Apply what you read
a. List every component designator in the board repair thread that consists solely of one capital letter followed by four digits.
b. In one to three sentences, explain what, according to the board repair thread, made the problem so hard to figure out.

Something similar happened to me with bad pad 2 of R7704; you can solder tiny wire directly (instead of 33 ohm resistor).
 

JohnB8812

New member
Sounds like an SMC_LID issue to me...tried known good DC-in board and flex? How do the pins on the trackpad connector and J9500 look? Any chance of corrosion near SMC?
 
The Hell has ended. It was a compound problem. Bad board & bad DC-IN. The board had a bad backlight. I tested it on the bench with a test monitor and my DC-IN. it was bad. Not sure what fixed it. U7701, or the VIA. When I put it in the machine the DC-IN was bad on top of it so I was chasing my tail around. Originally I had tested with my test DC-IN and the back light didn't work. When It worked on the bench it failed in the unit. When I threw in my test board it worked but I didn't hook up the ribbon. I never put two and two together and was chasing my tail round and round. It wasn't until I gave up on the machine and swapped the board, changed it's SN and then discovered it was doing the same thing that I realized I was making assumptions about the DC-IN.

What made this so hard to figure out was how intermittent the DC-IN failure was on top of it all! Because it worked on the bench I was not surprised because it was very intermittent. I never once thought the DC-IN. I couldn't get it to fail long enough to measure!

I sure feel stupid!

Thanks John and 2informaticos for the guidance.

Dataset content
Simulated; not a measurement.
{"material": "F-43m ScNiSb(100) on Amm2 BaTiO₃(100)", "family": "junctions of semiconductors and insulators", "design": {"substrate": "BaTiO3 Amm2", "film": "ScNiSb", "fit": 1}, "method": "One abrupt interface between two stoichiometric slabs in vacuum, at 0 K, with the film strained to the substrate. Indices are on the axes of each space group's standard setting. Each crystal was relaxed beforehand in r²SCAN+rVV10 in VASP. The learned potential PET-MAD ranked its faces and endings, and with D3 chose the arrangement, and but for magnetic metals and some other magnets set the film's thinning and inner displacements and each slab's far face, which DFT holds as they are. r²SCAN+rVV10 in our DFT code (PAW, 480 eV, dipole correction) relaxed up to 6 Å on each side of the interface, and the same atoms of each slab alone, for up to three pairs of endings. The values are those of the pair with the highest work of separation less the cost of its two cuts, which is the potential's less what the bare slabs gain in DFT. Band edges are those of the unstrained bulk crystals in HSE06, plus any spin–orbit shift from r²SCAN in VASP, lined up by the atoms' potentials in each slab's middle, and followed to the interface along any field there.", "check_against_measurements": {"summary": "The valence offsets were compared with published measurements on 103 pairs, whatever face was measured, and the conduction offsets on 40, many of them derived from measured gaps. They were 0.91 and 0.93 eV off (root mean square). Half of the valence offsets were within 0.38 eV, but 19 missed by over 1 eV, and the worst by 3.9 eV. Sorted afterwards, those with a face that is said to be made neutral by a partly filled plane, or with a warning of a field, did no better than predicting no change, and those with a gap of over 6 eV were about 1.2 eV off. The work and the dipole are unchecked. About a fifth of the library was added after this comparison: most of its magnets, ordered alloys and semimetals, every crystal of over 24 atoms, and those with Pr, Nd or a noble gas.", "properties": {"valence offset": {"bar": "missed, with a mean error in a change of 0.92 eV, against a bar of 0.35 and 1.76 for predicting no change", "least_change_taken_as_resolved": "0.95 eV"}, "conduction offset": {"bar": "missed, with a mean error in a change of 0.70 eV, against a bar of 0.35 and 1.42 for predicting no change", "least_change_taken_as_resolved": "0.95 eV"}}}, "known_limit": "Our DFT code often warns that a k-mesh, which is shifted off Γ, lacks the crystal's symmetry. For 107 bulk crystals with that warning, the HSE06 gaps were within 0.1 eV of VASP's. Its effect on the slabs is untested.", "warnings": ["Nothing tests how far the two crystals would react in time, or whether this interface could be grown. Other faces, endings or oxygen contents can give very different values."], "caution": "Some of these results are doubtful; see the notes after them.", "substrate": {"formula": "BaTiO3", "space_group": "Amm2", "lattice_lengths_A": [3.972, 5.668, 5.683], "face": "(100)", "cells_in_the_ending": 1, "outer_planes_before_relaxing": "TiO₂, BaO at 2.0 Å", "on_the_relaxed_bare_face": "each element's outermost atom lies at a depth of 0.0 Å for O, 0.1 Å for Ti and 1.9 Å for Ba", "hse06_gap_eV": 3.52, "r2scan_rvv10_gap_without_spin_orbit_coupling_eV": 2.44, "spin_orbit_coupling_included": true, "bare_ionisation_energy_eV": 7.51, "bare_electron_affinity_eV": 4.0}, "film": {"formula": "ScNiSb", "space_group": "F-43m", "lattice_lengths_A": [6.066, 6.066, 6.066], "face": "(100)", "cells_in_the_ending": 2, "outer_planes_before_relaxing": "Ni, Sc₂Sb₂ at 1.5 Å", "on_the_relaxed_bare_face": "each element's outermost atom lies at a depth of 0.0 Å for Ni, 0.9 Å for Sb and 1.0 Å for Sc", "note": "The lattice lengths are the unstrained crystal's, and the bare levels the strained film's.", "hse06_gap_eV": 0.36, "r2scan_rvv10_gap_without_spin_orbit_coupling_eV": 0.35, "spin_orbit_coupling_included": true, "bare_ionisation_energy_eV": 4.04, "bare_electron_affinity_eV": 3.68}, "fit": "4 cells of ScNiSb(100) on 5 of BaTiO₃(100), with [01-1] along [031], in 80.5 Å² and 221 atoms; the film is strained by +4.8% and +4.5% in the plane and −2.2% along its normal", "values": {"valence_offset_eV": 3.37, "conduction_offset_eV": 0.22, "work_of_separation_J_per_m2": 1.59, "shortest_distance_across_A": 1.8, "interface_dipole_eV": -0.1, "alignment": "staggered (type II), with the lower conduction edge in BaTiO₃ and the higher valence edge in ScNiSb"}, "standard_errors": {"valence_offset_eV": 0.2, "conduction_offset_eV": 0.2, "interface_dipole_eV": 0.2}, "definitions": {"valence_offset_eV": "The film's valence edge less the substrate's.", "conduction_offset_eV": "The film's conduction edge less the substrate's.", "work_of_separation_J_per_m2": "The energy to part the interface into two relaxed slabs, with the film still strained.", "shortest_distance_across_A": "The shortest distance between an atom of the substrate and one of the film.", "interface_dipole_eV": "How far joining raises the film's levels against the substrate's, from where a common vacuum level puts them.", "standard_errors": "Rough allowances for tied endings, a field in a slab, charge in r²SCAN's bands or a semimetal's gap on the k-mesh. They aren't statistical, and leave out the method's own error."}, "search": ["the learned potential PET-MAD, with D3's dispersion, relaxed 32 placings of 2 pairs of endings, and has a work of separation of 1.62 J/m² for this one", "BaTiO₃ ends, before relaxing and in one cell of its face, in TiO₂, BaO at 2.0 Å", "ScNiSb(100) is made neutral by a partly filled outer plane, and ends, before relaxing and in 2 cells of its face, in Ni, Sc₂Sb₂ at 1.5 Å"], "other_endings": ["in the same DFT with BaTiO₃ ending in BaO, TiO₂ at 2.0 Å, which ranks 0.57 J/m² behind: valence offset +2.85 eV, conduction offset −0.31 eV, dipole +2.98 eV and work of separation 1.02 J/m², with a bare ionisation energy of 3.91 eV for BaTiO₃ and Sc–O nearest across (its joined cell's furthest atom, of Ni, moved 2.45 Å; less sure, for a rearranged joined cell and the start of a reaction or of mixing)"], "bonding": "shortest distance across 1.80 Å (Ni–O, the film's atom first); contacts within 1.17 times their covalent radii and 0.7 Å of both atoms' shortest: Ni–O 2.5 per nm² at 1.80–1.86 Å, Sc–O 5.0 per nm² at 2.05–2.12 Å, Sb–Ti 2.5 per nm² at 2.93–3.00 Å", "structure": {"cell_A": [[-8.016, 4.013, 0.0], [-4.035, -8.027, 0.0], [0.0, 0.0, 56.0]], "symbols": "Ba O Ti O O Ba O Ti O O Ba O Ti O O Ba O Ti O O Ba O Ti O O Ba O Ti O O Ba O Ti O O Ba O Ti O O Ba O Ti O O Ba O Ti O O Ba O Ti O O Ba O Ti O O Ba O Ti O O Ba O Ti O O Ba O Ti O O Ba O Ti O O Ba O Ti O O Ba O Ti O O Ba O Ti O O Ba O Ti O O Ba O Ti O O Ba O Ti O O Ba O Ti O O Ba O Ti O O Ba O Ti O O Ni Sc Sb Sc Sb Ni Ni Sc Sb Sc Sb Ni Ni Sc Sb Sc Sb Ni Ni Sc Sb Sc Sb Ni Ni Sc Sb Sc Sb Ni Ni Sc Sb Sc Sb Ni Ni Sc Sb Sc Sb Ni Ni Sc Sb Sc Sb Ni Ni Sc Sb Sc Sb Ni Ni Sc Sb Sc Sb Ni Ni Sc Sb Sc Sb Ni Ni Sc Sb Sc Sb Ni Ni Sc Sb Sc Sb Ni Ni Sc Sb Sc Sb Ni Ni Sc Sb Sc Sb Ni Ni Sc Sb Sc Sb Ni", "substrate_atoms": 125, "positions_from_the_learned_potential_A": [[-8.03, -4.02, 6.89], [-5.97, -1.95, 6.85], [-6.05, -2.04, 8.74], [-5.99, -3.95, 8.75], [-7.97, -1.97, 8.75], [-8.03, -4.01, 10.79], [-5.97, -1.95, 10.78], [-6.07, -2.05, 12.75], [-5.98, -3.93, 12.75], [-7.95, -1.96, 12.75], [-8.03, -4.01, 14.74], [-5.97, -1.95, 14.74], [-6.07, -2.05, 16.72], [-5.98, -3.93, 16.72], [-7.95, -1.96, 16.72], [-8.03, -4.01, 18.71], [-5.97, -1.95, 18.71], [-6.07, -2.03, 20.63], [-5.97, -3.91, 20.71], [-7.94, -1.94, 20.71], [-7.95, -4.03, 22.68], [-5.99, -1.95, 22.74], [-6.04, -1.93, 24.62], [-6.15, -3.68, 25.25], [-8.01, -1.9, 24.47], [-8.02, -0.0, 6.89], [-5.96, 2.06, 6.85], [-6.04, 1.97, 8.74], [-5.98, 0.07, 8.75], [-7.96, 2.05, 8.75], [-8.02, 0.0, 10.79], [-5.96, 2.06, 10.78], [-6.06, 1.97, 12.75], [-5.97, 0.08, 12.75], [-7.94, 2.06, 12.75], [-8.02, 0.01, 14.74], [-5.96, 2.06, 14.74], [-6.06, 1.97, 16.72], [-5.97, 0.08, 16.72], [-7.94, 2.06, 16.72], [-8.02, 0.01, 18.71], [-5.96, 2.06, 18.71], [-6.05, 2.0, 20.64], [-5.96, 0.09, 20.7], [-7.91, 2.07, 20.68], [-7.97, 0.1, 22.66], [-6.04, 2.0, 22.8], [-6.01, 2.31, 24.72], [-5.79, -0.14, 25.2], [-7.89, 2.07, 25.09], [-4.02, -4.02, 6.89], [-1.96, -1.95, 6.85], [-2.04, -2.04, 8.74], 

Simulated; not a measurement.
{"formula": "Zr2TiS6", "space_group": "C2/m", "property": "lattice thermal conductivity", "of": {"temperature_K": 300}, "method": {"name": "the phonons' Boltzmann equation with three-phonon, four-phonon and isotope scattering, and wave-like tunnelling between branches, on forces from r²SCAN+rVV10", "program": "The DFT code, phono3py 4.13 and FourPhonon 1.3, with our own scripts for the force constants", "known_error": "In our test of r²SCAN+rVV10 near 300 K on 14 crystals of layers or chains, and none of molecules, it was typically a factor of 1.4 from the measured value, and mostly too high."}, "notes": ["Zr and Ti are ordered here on sites with like surroundings, over which a real sample may mix them at random. The conductivity is the ordered model's. Scattering by disorder is left out, so the disordered alloy's may be several times lower, above all where it mixes unlike masses.", "The conductivity is a mean over directions, for the perfect lattice as it is at 0 K, whether or not that survives to this temperature.", "The force constants were fitted to the forces in 158 randomly displaced supercells, with Born charges found by perturbation theory with r²SCAN.", "Across weak bonds the value is the least sure: in three layered crystals, other random supercells moved it by 11 to 24%, and the ratio of the best direction to the worst by up to 37%.", "The strongest bonds set the cubic forces' share, which says little of a loosely held atom.", "The carriers' medians are weighted by the heat that each mode carries, and that of the free path needn't be the product of the other two. These medians follow whichever modes still carry the heat, so more scattering can raise them.", "The carriers' speed along a direction is only its part that way, and the figures that name no direction are of the mean.", "Branches are counted from the lowest at each wavevector.", "The phonons' mesh has 1,050 wavevectors, and a listed mode's share of the heat is that of all its equivalent wavevectors together. The modes nearest Γ also stand for the longer waves that the mesh misses, so their shares, and those of the lowest frequencies, depend on the mesh. The four-phonon rates are sampled at random, so the lifetime and share of a mode that is scattered mostly that way can be far off.", "Tunnelling between branches is in the conductivity, and is left out of the shares of the heat and of the medians.", "An element's sites are numbered in the order in which the structure lists them.", "Wavevectors q are in the reciprocal axes of the conventional cell."], "caution": "Some of these results are doubtful; see the notes after them.", "values": {"conductivity_W_per_m_K": 4.3, "conductivity_by_axis_W_per_m_K": {"a": 2.7, "b": 5.4, "c": 3.8}, "principal_conductivities_W_per_m_K": [2.0, 5.4, 5.4], "isotopically_pure_conductivity_W_per_m_K": 4.3, "conductivity_in_100_nm_grains_W_per_m_K": 2.7, "conductivity_by_axis_within_one_100_nm_grain_W_per_m_K": {"a": 1.5, "b": 4.0, "c": 2.1}, "frequency_below_which_heat_is_carried_in_100_nm_grains_cm-1": {"50%": 54, "90%": 155}, "percent_of_heat_by_the_lowest_three_branches_in_100_nm_grains": 58, "lattice_thermal_diffusivity_mm2_per_s": 2.5, "isochoric_heat_capacity_MJ_per_m3_K": 1.71, "heat_carriers": {"median_free_path_nm": 58, "median_speed_km_per_s": 3.3, "median_lifetime_ps": 18, "percent_of_heat_capacity_that_carries_half_the_heat": 0.78}, "heat_carriers_along_the_best_direction": {"median_speed_km_per_s": 3.0, "median_lifetime_ps": 8.7, "percent_of_heat_capacity_that_carries_half_the_heat": 0.75}, "heat_carriers_along_the_worst_direction": {"median_speed_km_per_s": 2.0, "median_lifetime_ps": 40, "percent_of_heat_capacity_that_carries_half_the_heat": 0.13}, "frequency_below_which_heat_is_carried_cm-1": {"50%": 41, "90%": 128}, "percent_of_heat_by_frequency_cm-1": {"0 to 20": 12, "20 to 40": 35, "40 to 60": 23, "60 to 80": 7, "80 to 100": 5, "100 to 120": 6, "120 to 140": 3, "140 to 160": 3, "160 to 180": 2, "over 180": 4}, "percent_of_heat_by_branch": {"1": 27, "2": 24, "3": 21, "4": 7, "5": 4, "6": 7, "7 to 27": 10}, "modes_that_carry_the_most_heat": [{"branch": 3, "at": "q = (1/5, 0, 0)", "equivalent_wavevectors": 2, "frequency_cm-1": 24, "speed_km_per_s": 6.0, "lifetime_ps": 76, "percent_of_heat": 4.4}, {"branch": 3, "at": "q = (0, 0, 1/7)", "equivalent_wavevectors": 2, "frequency_cm-1": 33, "speed_km_per_s": 6.2, "lifetime_ps": 38, "percent_of_heat": 2.6}, {"branch": 2, "at": "q = (1/5, 0, −1/7)", "equivalent_wavevectors": 2, "frequency_cm-1": 15, "speed_km_per_s": 3.9, "lifetime_ps": 92, "percent_of_heat": 2.5}, {"branch": 1, "at": "q = (1/5, 0, 0)", "equivalent_wavevectors": 2, "frequency_cm-1": 13, "speed_km_per_s": 2.8, "lifetime_ps": 140, "percent_of_heat": 1.8}, {"branch": 2, "at": "q = (0, 1/15, 0)", "equivalent_wavevectors": 2, "frequency_cm-1": 24, "speed_km_per_s": 3.8, "lifetime_ps": 58, "percent_of_heat": 1.8}, {"branch": 2, "at": "q = (1/5, 1/15, 0)", "equivalent_wavevectors": 4, "frequency_cm-1": 28, "speed_km_per_s": 3.6, "lifetime_ps": 37, "percent_of_heat": 1.6}, {"branch": 3, "at": "q = (1/5, 0, −1/7)", "equivalent_wavevectors": 2, "frequency_cm-1": 22, "speed_km_per_s": 3.1, "lifetime_ps": 92, "percent_of_heat": 1.6}, {"branch": 3, "at": "q = (2/5, 0, 0)", "equivalent_wavevectors": 2, "frequency_cm-1": 47, "speed_km_per_s": 5.9, "lifetime_ps": 34, "percent_of_heat": 1.5}], "heat_capacity_weighted_anharmonic_linewidth_percent_of_frequency": 7.1, "cubic_forces_at_classical_thermal_displacements_percent_of_harmonic": 18, "four_phonon_percent_of_heat_carrying_phonons_scattering": 16, "tunnelling_percent_of_conductivity": 7}, "structure": {"cell": {"a": 13.212, "b": 3.594, "c": 8.53, "beta": 105.11}, "sites": [["Zr", "4i", 0.3338, 0, 0.6734], ["Ti", "2a", 0, 0, 0], ["S", "4i", 0.0252, 0, 0.2927], ["S", "4i", 0.3074, 0, 0.3625], ["S", "4i", 0.3699, 0, 0.9804]], "relaxed_in": "r²SCAN+rVV10", "starting_structure": "a calculated one from the Alexandria database"}, "ground_state": {"method": "r²SCAN+rVV10", "program": "dft", "energy_above_hull_meV_per_atom": 19, "magnetic_order": "none"}, "notes_on_the_results": {"notes": ["The direction of the lowest principal value lies 27° from a.", "The conductivity would be 23% higher without four-phonon scattering, and 1% lower in the relaxation-time approximation.", "Our own correction for the longest sound waves, which phono3py's mesh samples poorly, gives 12% of the conductivity.", "The grains' walls are taken to scatter every phonon. The conductivity in grains includes 0.31 W/(m K) of tunnelling, which was calculated again with the walls' scattering added to the modes' widths. The values by axis within one grain include tunnelling.", "Tunnelling isn't calculated again for the mean values without four-phonon scattering and with one isotope of each element, but is held at 0.31 W/(m K).", "By the fitted force constants, the lowest optical mode at Γ is 58 cm⁻¹, moving the atoms mostly along b, with 86% of its kinetic energy on Ti; and the lowest mode of the waves that double the cell, at q = (1, 0, 1/2), is 30 cm⁻¹, with 46% of its kinetic energy on Zr, 42% on S (14% on S3 and 14% on S1) and 12% on Ti. Under 40 cm⁻¹ the fit can be off by tens of cm⁻¹, and can hide a weak instability. A mode can be low because its atoms are heavy, so these shares needn't show which atom is held most loosely.", "At 300 K its phonons are strongly damped. Heat then also shifts their frequencies, which is left out, and can change the value by a third or more.", "A separate calculation of its harmonic spectrum, by frozen waves, found no imaginary mode at its own wavevectors.", "The remaining notes are on the crystal's structure and ground state.", "At its size, the gap in r²SCAN+rVV10 is typically 20 to 40% too narrow, by our tests, and can be under half the real one."]}, "run_times": {"this_property": ["Drawing of randomly displaced supercells: 1 s on 4 vCPUs (AMD EPYC).", "r²SCAN+rVV10 single point, 132 runs: from 5 s (36 atoms, 10 k-points) to 20 s (45 atoms, 24 k-points) on 16 vCPUs, summing to 20 min.", "r²SCAN+rVV10 single point, 30 runs (27 atoms): from 13 s (2×2×2 k-mesh) to 20 s (10 k-points) on 4 vCPUs (AMD EPYC), summing to 7.5 min.", "r²SCAN DFPT permittivity and Born charges with their ground state (9 atoms, 225 k-points, further k-points of its own for the field's response): 38 s on 16 vCPUs (AMD EPYC).", "phono3py and FourPhonon, phonon Boltzmann transport with three-phonon scattering and randomly sampled four-phonon processes, after a fit of force constants to given forces (9 atoms, 1,050 three-phonon q-points): 6.7 min on 16 vCPUs (AMD EPYC).", "Together these used 7.7 vCPU-hours."]}}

["Al", 0.0376, 0.5137, 0.8474], ["O", 0.4954, 0.1804, 0.6858], ["N", 0.8471, 0.187, 0.9577], ["Sc", 0.1975, 0.3162, 0.885], ["O", 0.3424, 0.6537, 0.9611], ["O", 0.4225, 0.8642, 0.9003], ["N", 0.6614, 0.9891, 0.6904], ["O", 0.502, 0.3205, 0.7454], ["Sc", 0.8279, 0.0027, 0.7816], ["O", 0.6367, 0.6584, 0.7425], ["O", 0.0428, 0.8869, 0.8572], ["O", 0.1691, 0.488, 0.6885], ["Sc", 0.2826, 0.5304, 0.8157], ["Sc", 0.6531, 0.8256, 0.7207], ["Sc", 0.4789, 0.8246, 0.6689], ["Sc", 0.8319, 0.9905, 0.6642], ["Sc", 0.9812, 0.9756, 0.8886], ["O", 0.5615, 0.0118, 0.8478], ["Sc", 0.867, 0.5569, 0.9343], ["O", 0.1582, 0.3355, 0.6412], ["O", 0.3595, 0.1996, 0.9612], ["Sc", 0.8229, 0.4827, 0.6669], ["Sc", 0.0198, 0.0128, 0.7252], ["Sc", 0.2905, 0.6058, 0.7243], ["Sc", 0.6762, 0.3275, 0.7649], ["Al", 0.3419, 0.507, 0.9392], ["O", 0.0993, 0.5487, 0.8103], ["O", 0.9172, 0.5866, 0.8493], ["O", 0.7618, 0.6754, 0.7948], ["O", 0.8387, 0.142, 0.808], ["Al", 0.8647, 0.7042, 0.7058], ["O", 0.1514, 0.3257, 0.7978], ["O", 0.8112, 0.8221, 0.6907], ["O", 0.3312, 0.1589, 0.6394], ["Sc", 0.3633, 0.1477, 0.719], ["O", 0.1562, 0.4336, 0.8539], ["Sc", 0.7018, 0.1833, 0.8266]]}, "definitions": "The barrier for holes is the channel's valence edge less the insulator's, and that for electrons is the insulator's conduction edge less the channel's. By our own rule, the glass's valence edge passes over one filled level for every 20 anions, which in oxides usually puts it 0.2 to 0.7 eV under the highest, and with nitrogen can put it further. Its conduction edge passes over up to as many empty levels that are spread over fewer than ten atoms.", "run_times": ["r²SCAN and HSE06 on the channel's crystal (4 atoms): 11 s on 16 vCPUs (Intel Xeon).", "melt, quench and vibrations of the glass with PET-MAD, 6 runs (109 atoms): 1,763 to 2,890 s each on 4 vCPUs (AMD EPYC).", "r²SCAN relaxation of the glass in the DFT code, 6 runs (109 atoms): 125 to 266 s each on 16 vCPUs (AMD EPYC, Intel Xeon).", "levels of the glass in the DFT code, once with HSE06 and twice with dielectric-dependent PBE0, 6 runs (109 atoms): 244 to 456 s each on 16 vCPUs (AMD EPYC, Intel Xeon).", "melt and quench of the insulator on the channel with PET-MAD, 10 runs (298 atoms): 784 to 1,813 s each on 16 vCPUs (AMD EPYC, Intel Xeon).", "r²SCAN relaxation of the stack in the DFT code, 10 runs (388 atoms): 378 to 785 s each on 16 vCPUs (AMD EPYC, Intel Xeon)."]}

Answers by task
a. R7704, J9500, U7701

b. The DC-IN failure was very intermittent, on top of the other trouble. The writer never thought of the DC-IN as the cause and could not get it to fail long enough to measure.